Wednesday, March 25th, 2009

INKY THUMBS – For California USA

Do be aware that if you are executing a Deed before me for use in California you will now be required to add your thumbprint to the paper

The relevant provision is in Chapter 3, Section 8206 (a)(2)(G) of the California Codes:

“(G) If the document to be notarized is a deed, quitclaim deed, or deed of trust affecting real property, the notary public shall require the party signing the document to place his or her right thumbprint in the journal. If the right thumbprint is not available, then the notary shall have the party use his or her left thumb, or any available finger . . .”

For those who do not bring an ink removal tissue, this will be provided at no extra charge!

 

First Blog

Monday, March 16th, 2009

Welcome to my Blog – my first one!  March 16th 2009

 

I am aware I have a lot to learn about the possibilities of blogging. In due course I intend to provide a means of indexing my posts, so that you can search by subject matter. I hope this will be a useful way of providing information – in the meantime, here goes with two points recently arising.

 

 

Enduring Powers of Attorney.

 

In England, the only Power of Attorney you can make which will remain in effect should you lose mental capacity, is a “Lasting Power of Attorney”. It is too late to make a Will once you have died, and similarly it is too late to make a Lasting Power once you actually need one.
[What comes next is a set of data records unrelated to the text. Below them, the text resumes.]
AgHg2AlTe4 [I-42m], (001) surface, from the bulk band edges by ML-hybrid DFT (HSE06) -> ionization potential (IP) 5.3 eV
Li2C2O2N8·4H2O [#2], (010) facet, from the bulk band edges by ML-hybrid DFT (HSE06) -> ionization potential (IP) 7.4 eV
La2SnO2S3 [Pnma], (210) surface, from the bulk band edges by ML-hybrid DFT (HSE06) -> ionization potential (IP) 6.0 eV
AcLiOI2 [#62], (100) facet, from the bulk band edges by ML-hybrid DFT (HSE06) -> ionization potential (IP) 6.9 eV
MoNa5O4N [#63], (130) facet, from the bulk band edges by ML-DFT (r2SCAN) -> ionization potential (IP) 3.9 eV
YTa3O9 [P21/m], (100) surface, from the bulk band edges by ML-hybrid DFT (HSE06) -> ionization potential (IP) 8.2 eV
titanium(III) oxybromide (TiOBr) [#59], (001) facet, from the bulk band edges by ML-hybrid DFT (HSE06) -> ionization potential (IP) 6.5 eV
SrBaSe2O8 [#148], (10-14) facet, from the bulk band edges by ML-hybrid DFT (HSE06) -> ionization potential (IP) 8.8 eV
Zn4P6N12S [#217], (111) facet, from the bulk band edges by ML-DFT (r2SCAN) -> ionization potential (IP) 7.0 eV
SnAg2SeS2 [#36], (010) facet, from the bulk band edges by ML-DFT (r2SCAN) -> ionization potential (IP) 5.6 eV
Na2Cu(SO4)2·2H2O [P21/c], (010) surface, from the bulk band edges by ML-DFT (r2SCAN) -> ionization potential (IP) 6.6 eV
Ca2BaO3 [#71], (101) facet, from the bulk band edges by ML-hybrid DFT (HSE06) -> ionization potential (IP) 3.5 eV
diarsenic trioxide (As2O3) [#56], (110) facet, from the bulk band edges by ML-DFT (r2SCAN) -> ionization potential (IP) 6.2 eV
Zn3Na4S5 [#62], (112) facet, from the bulk band edges by ML-hybrid DFT (HSE06) -> ionization potential (IP) 5.4 eV
zircon-type holmium vanadate, (100) facet, from the bulk band edges by ML-hybrid DFT (HSE06) (remark: 4f levels left out) -> ionization potential (IP) 8.8 eV
LaCl3 [P63/m], (10-10) surface, from the bulk band edges by ML-hybrid DFT (HSE06) -> ionization potential (IP) 8.8 eV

I think that every adult person in UK should have in place both a Will, and a Lasting Power of Attorney. Please do contact me to discuss this.

 

But the point I want to raise in this blog, is to look at the question from a Notary’s point of view, that is to say, internationally. In most Countries of the World the concept of a Lasting or Enduring Power of Attorney (one which remains in force even after the writer has lost mental capability) is understood and such a Power can be created validly. The possible problem derives from the fact that each Country has its own rules, and the Power created and valid in one Country is more likely than not UNACCEPTABLE in another Country.

 

The obvious difficulty is that if your widowed father or mother or single Aunt has retired to Spain or South Africa or anywhere else then, if you are the nearest relative, you might have agreed to be their Lasting Attorney. If they have made a local Enduring power, they may not have realised that the chances are you will wish to look after them here in UK, once they need looking after. Unless you are willing to give up your job and move abroad to be their carer, that is. Once they arrive here in UK the Power of Attorney in your favour will no longer be effective.

 

The Moral for all of us is – Make a lasting Power valid to be used in the Country you live in and Make Another One at the same time, valid for any country to which your Attorney may wish to move you in the event that you lose legal capacity and need permanent care.

 

 

Legalisation for India

 

If you need your document to be executed in England and to be accepted as valid in India then once I have added my own certificate the document requires to be “further legalised”. Since 14th July 2005, when India ratified its acceptance of the 1961 Convention of the Hague, this further legalisation should be by way of Apostille. That is, I send the paper to the Foreign and Commonwealth office of the UK Government rather than to the Indian High Commission. It is now the Foreign Office stamp which is needed in India not a High Commission stamp. The problem seems to be that no-one has told the Indian lawyers in India! In recent years the legalisation of documents for India has caused all manner of difficulty. A typical problem would be the impasse created by the refusal of an Indian Lawyer or Registry to accept a document adorned with its Foreign Office Apostille. The party in India would demand that the document be presented to the Indian High Commission office as well. Until a short time ago, the High Commission office would refuse to stamp the document, correctly stating that this is now unnecessary since 2005. In consequence, deals were not being concluded, Court cases were not proceeding, children were remaining un-adopted and all manner of frustration and difficulty was the result.

 

Recently the Indian High Commission office decided to relent and to agree to counter-stamp Apostilled documents. It required any applicant for such a procedure first to sign an indemnity acknowledging that the procedure was of no legal consequence. This is a ridiculous state of affairs but it does seem to have had the effect of enabling stalled legal business to be resumed

 

But now see the notes of a February 2009 meeting of the Special Commission (SC) of the Hague conference on the working of Apostille at

http://www.hcch.net/upload/wop/genaff_pd04e2009.pdf

 

And, in particular, paragraph 69

“The SC recalls that Article 9 does not permit legalisation by diplomatic or consular agents when the Apostille Convention applies. The SC reminds States Parties of their obligation to take the necessary steps to ensure compliance with the provisions of this Article.”

 

So it would appear that the High Commission is going to have to – for the second time – refuse any request to facilitate Anglo-Indian commerce by adding its stamp to Apostilled papers. I therefore confidently predict that all the consequent problems are about to reappear.

 

A bit of Latin

 

To finish off my first blog as you would expect of a Notary – a little Latin.

 

Die dulci fruere!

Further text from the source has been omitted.